An Interview With Game Developer Terminal Reality
After years of delays (including one cancelation), developer change-ups, and a lot of hard work, Terminal Reality succeeded in bringing a Ghostbusters game to market for the PS3, XBox 360, Wii, and PC. Terminal Reality committed to building their own graphics engine—dubbed the Infernal Engine—to facilitate game development; we recently had a chance talk with them about the game, the new engine, and the future of multi-core gaming. The questions listed below were answered by Mark Randel, President and Founder and Joe Kreiner, VP of Sales and Marketing...
HotHardware: Implementing effective multi-core support in a video game has historically been a challenge, particularly in fast-paced action games. The Infernal Engine is built to take advantage of multi-core availability on both PCs and consoles, but how does optimizing for one multi-core architecture (say, the PS3) differ from optimizing for the PC?
Mark Randel: The PS3 is a lot different from the PC or 360 as the SPUs cannot access main memory – so you are limited by what you can thread on them. Data has to be manually gotten from the main memory via DMA rather than a CPU cache, so that is what makes the SPUs so fast. So for every program we want to thread on the PS3, we have to write a special version of it to load/store the data. That is the most efficient way of running code on the PS3 – write code specifically for it.

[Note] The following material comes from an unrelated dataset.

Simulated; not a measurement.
{"material": "amorphous SiO₂/largely crystalline HfO₂ with an oxide layer of 50% Ce and 50% Mg", "family": "dipole layers between amorphous silica and largely crystalline hafnia", "design": {"dopant": "Ce", "codopant": "Mg", "share": 50}, "added_cations_1e14_per_cm2": {"Ce": 3.63, "Mg": 3.63}, "method": "Learned potentials made this structure. NEP89 quenched the two films, and PET-MAD relaxed them, and then, with every mass set to 25 u, melted the middle of the stack at 5000 K, held it at 3200 K for 4.5 ps, cooled it to 1400 K in 9 ps and then to 100 K, and relaxed it. r²SCAN at 500 eV (PAW, Γ point, dipole correction) then relaxed it for up to 12 steps, towards 0.12 eV/Å. Atoms tagged 0 stayed where the potentials put them, and those tagged 2 moved as one body. The undoped stacks' and crystalline oxides' values were calculated beforehand in the DFT code, with the same PAW files. A threshold shift is the vacuum step of a blank, which is the same stack with a layer of HfO₂, less this stack's.", "check_against_measurements": "This method missed its check: for six elements, differences between mean shifts were 0.32 V off, where 0.25 was allowed and predicting no change gives 0.44. That supports a large change's direction, and not its size. The other quantities are unchecked. No measured shift was compared for Ce.", "limits": "There is no silicon channel, gate metal or fixed charge, and the layer was put at the interface by hand. The potentials have no explicit long-range electrostatics. PET-MAD's energies favour large dipoles more than r²SCAN's do, so it probably exaggerates differences between layers. The slab's free faces can set its gap. The melt's height is fixed by an assumed volume for each oxide, which the added thickness mostly repeats.", "note": "This is one small glass. Its step scatters from glass to glass by 0.6 to 1.2 V, depending on the layer, so only the mean of many is a prediction. A state's shares are as the DFT code divides it among the atoms, and another division would give other shares.", "zero_of_the_shifts": "The blank only adds HfO₂ to HfO₂, which should shift nothing, yet its vacuum step lies 0.26 ± 0.05 V from that of the stack with no layer, for an unknown cause. So the zero of these shifts is unsure by about that much, and those from the blank were mostly more negative than the measured ones.", "threshold_shift_of_all_cells_V": {"mean": -0.422, "standard_error": 0.064, "cells": 125, "mean_from_the_stack_with_no_layer": -0.147}, "left_out_of_the_mean_because": "the gap was under 0.2 eV", "r2SCAN": {"vacuum_step_hafnia_less_silica_eV": 1.224, "slab_gap_eV": 0.058, "highest_filled_state_shares": {"O": 0.94, "Si": 0.0, "Hf": 0.06, "Mg": 0.0, "Ce": 0.0}, "lowest_empty_state_shares": {"O": 0.04, "Si": 0.0, "Hf": 0.0, "Mg": 0.0, "Ce": 0.96}, "threshold_shift_V": -1.678, "largest_force_left_eV_per_angstrom": 0.106, "dopants": {"Ce": {"effective_coordination_number": 5.7, "oxygen_bond_angstrom": 2.257, "share_of_its_oxygens_on_Si": 0.55, "share_of_its_oxygens_on_Hf": 0.59}, "Mg": {"effective_coordination_number": 3.88, "oxygen_bond_angstrom": 2.023, "share_of_its_oxygens_on_Si": 0.69, "share_of_its_oxygens_on_Hf": 0.38}}, "Si_O_Si_bridges": 37, "oxygens_on_one_Si": 22, "O_O_bonds": 0}, "structure_from_the_learned_potentials": {"cell_angstrom": [10.5, 10.5, 29.0], "elements": "O O Si Si Si O O O Si O O Si O O Si O Si O Si Si O O O O O Si O Si O O O O Si O Si Si O O Si O O O O Si O O O O O O Si O O Si O O O O O O Si O Si O Si Si O O O Si Si O O O O O O O Hf O O Hf O Hf O Hf Hf O Hf O Hf Hf O O Hf O O O Hf O O O O O O Hf O O Hf O O Hf O O Hf O Hf O Hf O Hf Hf Hf O Hf O Hf O O O Hf O O O O O O O O O Hf O O Hf O Mg Ce Ce O O O O Ce O O O Mg O Ce O Mg Mg O O", "tags": "11100011100110011011101000011110000000100010011110101111001111101011100022111121112122111221121122212221122111211111211112212211121212112211111211111111111111111111", "positions_angstrom": [[5.365, 9.603, 10.964], [9.508, 0.53, 10.896], [2.026, 5.293, 10.913], [5.177, 0.056, 6.94], [10.236, 8.836, 7.326], [8.065, 0.122, 8.64], [4.166, 1.24, 13.462], [1.397, 1.49, 10.533], [0.903, 2.361, 16.289], [1.141, 4.42, 7.72], [4.697, 5.555, 5.76], [10.139, 3.825, 12.265], [10.449, 1.084, 16.614], [2.021, 5.082, 5.355], [1.091, 3.98, 6.154], [7.79, 9.978, 13.189], [10.169, 4.993, 15.133], [6.965, 6.523, 6.903], [9.043, 9.962, 9.726], [6.078, 5.712, 9.407], [1.415, 6.371, 9.75], [5.476, 10.496, 8.503], [7.553, 6.441, 9.198], [4.266, 1.364, 6.541], [8.49, 2.088, 6.911], [3.159, 6.142, 5.886], [2.283, 10.496, 5.57], [5.388, 0.449, 10.06], [0.851, 4.286, 11.322], [3.98, 1.407, 10.101], [5.019, 6.812, 9.902], [9.384, 10.019, 6.53], [2.674, 8.983, 6.084], [4.204, 9.258, 6.661], [2.622, 1.268, 6.554], [8.585, 3.684, 6.567], [8.774, 4.814, 7.747], [2.877, 6.382, 7.473], [2.526, 0.722, 9.666], [6.706, 0.15, 6.334], [2.934, 7.616, 5.202], [1.292, 8.655, 6.915], [1.086, 0.02, 12.704], [8.154, 0.487, 7.061], [1.854, 2.555, 5.975], [8.189, 8.872, 10.453], [2.93, 4.563, 9.696], [4.528, 3.212, 18.882], [6.344, 4.665, 10.707], [9.471, 7.399, 7.134], [5.1, 2.511, 13.763], [7.084, 4.106, 5.976], [8.672, 3.794, 11.539], [0.382, 1.014, 11.697], [6.372, 1.56, 10.689], [7.118, 4.928, 13.381], [10.009, 3.853, 5.72], [5.543, 4.683, 8.123], [5.179, 7.4, 12.957], [2.847, 6.036, 12.052], [7.583, 4.968, 11.831], [8.624, 5.38, 15.553], [4.482, 8.337, 14.162], [2.164, 1.002, 8.113], [7.331, 5.915, 14.697], [2.068, 5.464, 8.536], [10.315, 2.248, 12.592], [2.657, 9.654, 9.988], [4.57, 3.724, 12.794], [8.352, 6.4, 7.766], [6.032, 5.204, 6.65], [10.206, 9.215, 8.907], [9.03, 3.087, 22.154], [1.524, 9.948, 21.535], [9.434, 1.399, 20.101], [10.424, 3.521, 15.717], [7.339, 8.625, 17.026], [9.622, 3.308, 18.217], [2.967, 8.348, 21.984], [10.342, 8.325, 19.877], [7.272, 4.095, 20.121], [2.508, 0.34, 14.097], [9.609, 8.431, 23.798], [5.48, 3.414, 20.759], [1.555, 1.353, 23.46], [2.736, 1.311, 21.797], [7.928, 9.322, 15.16], [4.584, 5.409, 20.856], [0.704, 9.504, 16.816], [3.784, 3.13, 21.95], [8.342, 1.168, 21.949], [3.142, 1.452, 18.482], [7.651, 7.448, 14.264], [6.466, 4.504, 22.694], [5.674, 10.152, 20.766], [1.398, 7.655, 17.664], [9.421, 6.781, 21.913], [6.868, 7.494, 23.725], [5.592, 6.368, 22.773], [2.193, 9.574, 15.561], [9.535, 9.923, 21.658], [1.16, 3.303, 21.66], [1.636, 8.399, 23.614], [6.465, 1.703, 21.234], [6.757, 6.357, 18.584], [0.281, 6.674, 23.374], [1.378, 6.563, 21.675], [1.62, 1.606, 20.064], [5.016, 7.038, 19.563], [9.716, 4.839, 20.223], [1.548, 4.778, 23.683], [8.278, 4.86, 18.569], [6.662, 0.536, 18.745], [9.478, 9.88, 18.231], [0.271, 10.314, 19.907], [7.433, 8.84, 20.229], [8.375, 4.991, 21.915], [7.238, 3.484, 17.208], [0.58, 3.4, 19.645], [5.193, 2.932, 15.331], [1.016, 6.791, 19.536], [2.678, 4.924, 21.974], [0.167, 3.136, 23.354], [4.14, 0.951, 20.11], [8.038, 8.291, 22.32], [9.551, 1.171, 23.642], [5.713, 9.99, 17.271], [9.505, 6.468, 18.299], [5.083, 8.982, 18.903], [7.034, 10.084, 22.318], [2.548, 6.529, 16.388], [9.571, 4.962, 23.695], [3.486, 9.173, 13.164], [5.052, 8.139, 21.536], [7.068, 6.59, 21.341], [1.897, 4.889, 19.714], [3.597, 6.514, 23.035], [3.963, 10.272, 22.222], [1.724, 10.347, 18.392], [9.774, 9.054, 15.505], [8.391, 8.116, 18.685], [5.44, 9.152, 15.169], [2.868, 7.666, 20.067], [0.343, 10.021, 23.248], [1.696, 2.796, 17.683], [4.175, 5.429, 13.877], [7.144, 8.217, 12.079], [5.031, 4.404, 17.057], [7.334, 0.63, 16.094], [3.332, 4.789, 15.789], [4.2, 0.71, 17.034], [3.994, 6.325, 17.891], [8.444, 1.458, 18.01], [3.567, 7.2, 14.852], [8.208, 6.41, 11.652], [0.787, 6.022, 15.558], [7.084, 2.479, 15.433], [10.111, 4.806, 13.512], [3.651, 8.103, 11.122], [6.702, 2.188, 13.504], [4.975, 3.104, 10.947], [7.668, 1.206, 12.169], [5.926, 5.723, 15.427], [1.925, 1.939, 15.124]]}, "structure_after_r2SCAN": {"cell_angstrom": [10.5, 10.5, 29.0], "elements": "O O Si Si Si O O O Si O O Si O O Si O Si O Si Si O O O O O Si O Si O O O O Si O Si Si O O Si O O O O Si O O O O O O Si O O Si O O O O O O Si O Si O Si Si O O O Si Si O O O O O O O Hf O O Hf O Hf O Hf Hf O Hf O Hf Hf O O Hf O O O Hf O O O O O O Hf O O Hf O O Hf O O Hf O Hf O Hf O Hf Hf Hf O Hf O Hf O O O Hf O O O O O O O O O Hf O O Hf O Mg Ce Ce O O O O Ce O O O Mg O Ce O Mg Mg O O", "tags": "11100011100110011011101000011110000000100010011110101111001111101011100022111121112122111221121122212221122111211111211112212211121212112211111211111111111111111111", "positions_angstrom": [[5.218, 9.444, 10.945], [9.358, 0.366, 10.98], [1.929, 5.16, 10.894], [5.177, 0.056, 6.94], [10.236, 8.836, 7.326], [8.065, 0.122, 8.64], [3.726, 0.848, 13.456], [1.269, 1.235, 10.529], [0.342, 1.866, 16.306], [1.141, 4.42, 7.72], [4.697, 5.555, 5.76], [10.074, 3.616, 12.234], [9.886, 0.58, 16.58], [2.021, 5.082, 5.355], [1.091, 3.98, 6.154], [7.458, 9.587, 13.228], [9.798, 4.569, 15.143], [6.965, 6.523, 6.903], [8.959, 9.861, 9.738], [6.081, 5.63, 9.424], [1.396, 6.332, 9.762], [5.476, 10.496, 8.503], [7.54, 6.384, 9.199], [4.266, 1.364, 6.541], [8.49, 2.088, 6.911], [3.159, 6.142, 5.886], [2.283, 10.496, 5.57], [5.282, 0.309, 10.079], [0.734, 4.171, 11.264], [3.881, 1.263, 10.13], [5.043, 6.704, 9.994], [9.384, 10.019, 6.53], [2.674, 8.983, 6.084], [4.204, 9.258, 6.661], [2.622, 1.268, 6.554], [8.585, 3.684, 6.567], [8.774, 4.814, 7.747], [2.877, 6.382, 7.473], [2.445, 0.579, 9.652], [6.706, 0.15, 6.334], [2.934, 7.616, 5.202], [1.292, 8.655, 6.915], [0.858, -0.293, 12.706], [8.154, 0.487, 7.061], [1.854, 2.555, 5.975], [8.048, 8.764, 10.394], [2.876, 4.5, 9.665], [3.907, 2.69, 18.837], [6.321, 4.476, 10.625], [9.471, 7.399, 7.134], [4.68, 2.097, 13.764], [7.084, 4.106, 5.976], [8.632, 3.537, 11.46], [0.27, 0.798, 11.725], [6.271, 1.39, 10.743], [6.9, 4.576, 13.215], [10.009, 3.853, 5.72], [5.543, 4.683, 8.123], [4.98, 7.241, 12.844], [2.735, 5.86, 12.056], [7.553, 4.71, 11.759], [8.234, 4.954, 15.464], [4.172, 7.937, 14.113], [2.164, 1.002, 8.113], [6.954, 5.48, 14.602], [2.068, 5.464, 8.536], [10.371, 2.084, 12.613], [2.608, 9.498, 9.864], [4.255, 3.353, 12.784], [8.352, 6.4, 7.766], [6.032, 5.204, 6.65], [10.206, 9.215, 8.907], [8.378, 2.528, 22.173], [0.872, 9.389, 21.554], [8.82, 0.861, 20.119], [9.94, 3.05, 15.654], [6.782, 8.15, 17.065], [9.05, 2.763, 18.186], [2.314, 7.789, 22.003], [9.74, 7.77, 19.887], [6.578, 3.548, 20.096], [2.153, -0.116, 14.231], [8.956, 7.872, 23.818], [4.812, 2.834, 20.756], [0.903, 0.794, 23.479], [2.084, 0.752, 21.816], [7.401, 8.87, 15.236], [3.944, 4.862, 20.85], [0.182, 8.993, 16.822], [3.132, 2.571, 21.969], [7.689, 0.609, 21.969], [2.545, 0.939, 18.493], [7.209, 7.044, 14.222], [5.813, 3.945, 22.714], [5.006, 9.625, 20.824], [0.892, 7.189, 17.664], [8.769, 6.222, 21.932], [6.215, 6.935, 23.744], [4.94, 5.809, 22.793], [1.675, 8.954, 15.539], [8.883, 9.364, 21.678], [0.507, 2.744, 21.68], [0.984, 7.84, 23.633], [5.822, 1.15, 21.273], [6.222, 5.829, 18.561], [-0.371, 6.115, 23.393], [0.726, 6.004, 21.694], [1.005, 1.07, 20.07], [4.584, 6.51, 19.676], [9.034, 4.215, 20.263], [0.895, 4.219, 23.702], [7.706, 4.31, 18.613], [6.041, 0.045, 18.78], [8.918, 9.356, 18.244], [-0.341, 9.771, 19.926], [6.792, 8.245, 20.207], [7.722, 4.432, 21.934], [6.669, 3.024, 17.231], [-0.037, 2.863, 19.671], [4.674, 2.491, 15.337], [0.496, 6.294, 19.517], [2.026, 4.365, 21.994], [-0.486, 2.577, 23.374], [3.533, 0.478, 20.15], [7.385, 7.732, 22.339], [8.898, 0.612, 23.661], [5.136, 9.467, 17.366], [8.952, 5.898, 18.317], [4.463, 8.454, 18.947], [6.382, 9.525, 22.337], [2.161, 6.217, 16.363], [8.919, 4.403, 23.714], [3.134, 8.779, 13.154], [4.399, 7.58, 21.556], [6.361, 6.039, 21.3], [1.251, 4.364, 19.72], [2.944, 5.955, 23.054], [3.31, 9.713, 22.241], [1.134, 9.834, 18.413], [9.229, 8.503, 15.56], [7.858, 7.563, 18.706], [5.027, 8.786, 15.17], [2.255, 7.164, 20.093], [-0.31, 9.462, 23.267], [1.118, 2.286, 17.705], [3.855, 4.958, 13.991], [7.011, 7.906, 12.008], [4.508, 3.96, 17.096], [6.834, 0.18, 16.136], [2.883, 4.433, 15.77], [3.585, 0.142, 17.038], [3.507, 5.869, 17.9], [7.875, 0.922, 18.046], [3.306, 6.77, 14.796], [8.195, 6.155, 11.654], [0.399, 5.559, 15.678], [6.569, 2.029, 15.509], [9.932, 4.543, 13.51], [3.5, 7.95, 11.116], [6.295, 1.783, 13.565], [4.926, 2.938, 10.991], [7.36, 0.829, 12.29], [5.531, 5.187, 15.257], [1.437, 1.419, 15.208]]}, "run_times": ["melt and quench of 2 cells with the learned potential PET-MAD, 64 runs (164 atoms): 2,116 to 5,305 s each on 4 vCPUs (AMD EPYC, Intel Xeon).", "r²SCAN relaxation, 128 runs (164 atoms): 418 to 20,547 s each on 16 vCPUs (AMD EPYC, Intel Xeon).", "HSE06 single point, 4 runs (164 atoms): 503 to 865 s each on 16 vCPUs (AMD EPYC, Intel Xeon)."]}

HH: While we're on the topic of the PS3, how many SPEs can the Infernal Engine keep busy simultaneously in a real-world gaming scenario? What's the typical number of SPEs in use at any given time?
MR: The Infernal Engine uses one full SPU just for real world sound on the PS3. The rest of the SPUs can become fully busy during a huge explosion where a lot of physics objects have to be simulated.
HH: It's been four years since AMD and Intel began championing the virtues of multi-core CPUs, but the number of games that effectively utilize even two processors is quite small. Ghostbusters actually takes full advantage of a second core, will future versions of the Infernal Engine scale well across four or even eight x86 cores?
MR: The current PC version of Ghostbusters can keep a Core2 Quad fully utilized. As our AI, pathfinding, and physics get more complicated in the future, we will be able to keep even more cores busy.
HH: Did any of the various platforms pose a unique challenge or force you to think outside the box to solve a problem?
MR: Just being able to run the Infernal Engine on multiple platforms forces us to think outside the box. One issue we’ve talked about quite a bit lately is supporting hyperthreaded processors. You need to throw away all you’ve learned in Computer Science class about multithreading to be able to efficiently run code on this type of CPU.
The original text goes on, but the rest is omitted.